Collana Tesi
A Landscape of Contradiction
Connecting nature and industry with a refuge in the Apuan Alps
Robert Kane,
didapress
inglese
24x27 cm
64 pagine/pages
ISBN 978-88-3338-021-6
© 2018
Robert Kane
Providence, United States, 1987, architect. Studied at the School of Architecture of the Università degli Studi di Firenze, graduating in 2015 with Giulio Giovannoni and Giuseppe Ridolfi. He now operates his own practice based in Florence, Italy.
The landscape of the Apuan Alps tends to disorient first-time visitors, its graceful mountain peaks sharing space with open-pit marble quarries, from which white blocks flow in a steady stream to the cutting and shipping facilities on the coast.

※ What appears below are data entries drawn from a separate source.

## monoclinic Sr$_2$Ir$_2$Al in C2/c
ML-r²SCAN results
Fermi-surface rms average of v$_F$: 3.73 ×10⁵ m/s

## Fd$\bar{3}$m YPt$_2$(111) deposited on F$\bar{4}$3m CdTe(110)
ML-r2SCAN+rVV10 with HSE06 band edges results
remark: this method failed a lab check
E$_F$ − E$_v$ at the interface: 1.17 eV

## hexagonal KCaV$_3$O$_9$ in P$\bar{6}$c2
ML-r²SCAN results
band-gap shift per unit pressure: 10 meV/GPa

## orthorhombic Ca$_2$Fe$_3$Ni$_5$ in Cmcm
ML-r²SCAN results
optical reflectivity R at 650 nm: 59.8 %

## Al5Mg2Ni2Ir in P4/mbm
ML-r²SCAN results
lowest of the three principal unscreened plasma energies: 3.31 eV

## Ce2ScAlZn2N6 in I-42d
ML-r²SCAN results
largest thickness-shear coupling k²: 2.1 %

## orthorhombic ZrTi$_3$ in Cmmm
ML-r²SCAN results
reflectivity at the dip: 55.1 %

## monoclinic Au$_2$Ni$_3$In$_2$ in C2/m
ML-r²SCAN results
SOC-corrected formation energy: -0.09 eV/atom

## SiSeCl2 in Pnna
ML-r2SCAN + spin-orbit coupling results
SOC-induced valence-band spin splitting: 0.00 meV

## tetragonal HfAg$_4$Zn$_5$ in P4/mmm
ML-r²SCAN results
density: 9.8 g/cm3

## monoclinic MnAgRhSeCl$_6$ in Pm
ML-r2SCAN+U+rVV10 results
smallest intraband plasma frequency: 0.32 eV

## orthorhombic LiIO$_2$F$_2$ in Cmcm
ML-r2SCAN + spin-orbit coupling results
r2SCAN band gap with spin-orbit coupling: 4.74 eV

## orthorhombic Ra$_2$OS in Pmn2$_1$
ML-r2SCAN + spin-orbit coupling results
SOC-induced valence-band spin splitting: 7.27 meV

## CuNi3F8 in P-1
ML-r2SCAN+U results
J$_s$: 0.075 T

## orthorhombic La$_2$ScPt$_2$AgIn$_3$ in Amm2
ML-r²SCAN results
optical reflectivity R at 650 nm: 58.9 %

## tetragonal NRh$_5$S$_2$ in I4/mmm
ML-r²SCAN results
Young's modulus of elasticity: 139 GPa

## GaAsSb (43.75% Sb)/AlGaAs (6.25% Al) heterojunction on GaAs(001)
ML-HSE06 + spin-orbit coupling results
predicted energy gap of Al$_{0.0625}$Ga$_{0.9375}$As: 1.35 eV

## triclinic Y$_2$InAg$_{10}$Pd$_2$F$_{23}$ in P1
ML-r²SCAN results
predicted bandgap volume deformation potential α$_V$: 1.17 eV

## F$\bar{4}$3m GaSb(110)/F$\bar{4}$3m LiZnN(110)
ML-r2SCAN+rVV10 results
minimum interfacial distance: 1.93 Å

## hexagonal Ta$_6$NiSn$_2$ in P$\bar{6}$2m
ML-r²SCAN results
spin-orbit-corrected cohesive energy E$_{coh}$: 6.24 eV/atom

## monoclinic Cu$_3$Ga$_3$Te$_4$Se$_2$ in C2, Cu-on-Ga antisite defect, in the growth that favours it most
ML-r2SCAN+rVV10 with HSE06 band edges results
remark: further charges may be stable
formation energy in the -1 charge state with the Fermi level at the valence band maximum: 1.01 eV

## triclinic Ir$_{12}$H$_{14}$N$_2$Se$_6$ in P$\bar{1}$
ML-r2SCAN + spin-orbit coupling results
conduction-electron spin splitting: 0.0 meV

## V₂Tm₂GaSe₈ in Imm2
ML-r²SCAN results
density-of-states mass of conduction electrons: 2.34 m_0

## tetragonal Al$_5$SiPdRh$_2$ in I4/mmm
ML-r²SCAN results
optical reflectivity R at 550 nm: 48.6 %

## orthorhombic Zr$_3$O$_3$N$_2$ in Cmcm, at 300 K
ML-r²SCAN results
C$_V$ per unit volume: 2.21 MJ/(m³ K)

## monoclinic AgPaF$_6$ in C2/m
ML-r2SCAN+rVV10 results
valence band DOS mass: 6.7 m_0

## tetragonal Lu$_3$Sn$_5$Au$_3$Se$_{12}$ in I$\bar{4}$c2
ML-r2SCAN+rVV10 shifted to the HSE06 gap results
n$_c$(589 nm): 4.10

## Cr5Te6Se2 in C2/m
ML-r²SCAN results
density: 6.17 g/cm3

## Ta15V3Sn7Pt5 in I4/mcm
ML-r²SCAN results
ρλ: 27.9 ×10⁻¹⁶ Ω m²

## DyNiSb in F-43m, at 300 K
ML-r²SCAN results
median mean free path (MFP) of heat-conducting phonons: 29.3 nm

## hexagonal La$_3$CdAlO$_7$ in P6$_3$, at 300 K
ML-r²SCAN results
ω at 90% κ$_{ph}$ accumulation: 143 cm-1

## rhombohedral Mg$_2$Pd$_4$InAl in R$\bar{3}$m
ML-r²SCAN results
average speed of sound: 2.61 km/s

Only a schizophrenic culture could permit both of these opposing conditions to exist simultaneously, with hundreds of quarries op¬erating within meters of environments that are protected from any form of human use. This unusual setting is used to start a conversation about living in a world entirely reshaped by human intervention, while sharing a culture that holds the natural, unmodified environment in high regard. The aim of this thesis project is not to resolve or to eliminate any contradictions, but rather to take a deeper look at what our particular moment in history and space has to offer. We analyse the spatial and sensorial experience of the Apuan Alps in a manner that attempts to completely suspend judgement. A particular quarry, Cava Piastramarina, is identified as emblematic of the entire area, and we propose to use it as part of an architectural proposal. In essence, the Apuan Alps are already a complete and compelling work of landscape architecture: the proposed construction is aimed at making this evident and accepted. So the focus switches to an architectural proposal: a mountain refuge built within the gaping maw of a marble quarry, integrated into the stone cliffs left behind by the mining process. We consider what the very idea a refuge structure would become in this new, post-natural world, and conclude that it would be a mixture of the banal and the absurd, simple accommodations contained within a structure that uses the mutilated terrain as a construction element. With this device, the fragmented landscape is reconceived as one entity, and thousands of years of conflicting ideas are, briefly, at peace.